Anyways, there is still some optimisation work to do and if I can find a faster way to gate the data that would resolve all of these issues. If you do encounter any such problems whilst plotting the recommendation is to gate the data to be within the plotting region (i.e. use a boundary gate to exclude extreme events) and re-plot it.

DillonHammill commented 3 years ago

After thinking about this a bit more, I think it is best to NOT trim the data to supplied axes limits. If the data is trimmed too early, the computed statistics will no longer be accurate estimates for the entire data (i.e. deviate from cyto_stats_compute()). So for now, I think the best approach is to fix the bin issue when there is data outside the plot limits and use the default bandwidth estimator (which according to grDevices::densCols() is bw = diff(range(x))/25). I have considered more efficient ways of estimating the bandwidth using the plot limits but this is not a viable solution as plot limits can be altered significantly by users (i.e. difficult to figure out data range from axes limits - can be altered by xlim, ylim and axes_limits_buffer in different ways).

DillonHammill commented 2 years ago

This is now fixed in CytoExploreR version 2.0.0 (coming soon).

I have increased the resolution of the grid to 250 x 250 to remove the grid-like appearance in large plots. Turns out some issues were coming from data outside the plot limits, this has now been fixed as well. I no longer use DensCols() as its default bandwidth choice is not ideal - this is all taken care of by the new cyto_stat_bkde2d().

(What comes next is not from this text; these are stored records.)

First-principles data

## BeCoTa₄ (312) surface (#97), non-spin-polarized
DFT (r2SCAN) results
surface formation energy: 2.90 J/m²

## LiB₆ (100) surface (#221)
DFT (r2SCAN) results
surface formation energy: 1.20 J/m²

## BaCu4P2 (R-3m), (11-20) surface
DFT (r2SCAN) results
surface formation energy: 0.78 J/m²

## GaCsP (011) surface (#71)
r²SCAN+rVV10 results
surface formation energy: 0.35 J/m²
Nb₂MoTe₄ [Cm]
functional: r2SCAN+rVV10
remark: the magnetic order is undecided
largest atomic moment: 0.12 μB
magnetisation: 0.01 T
size of the spin polarisation at Fermi level: 17 %
lead of parallel spins over the best other order: 1 meV per magnetic atom

BaMnTaO₅ [P1̄]
functional: r2SCAN+U
remark: the magnetic order is undecided
largest atomic moment: 3.40 μB
magnetisation: 0.23 T
lead of parallel spins over the best other order: -5 meV per magnetic atom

Be sure to check out the new key_ arguments in cyto_plot() as well as now we can set the same colour scale for each plot (making it easy to compare samples) - key_scale = "fixed" is now the default for cyto_plot(). I have also added an additional point_col_smooth() argument that can be used to toggle between raw binned counts and bkde smoothed counts (the default). Setting point_col_smooth = FALSE can increase plotting speed but produces a more grainy appearance in the plots.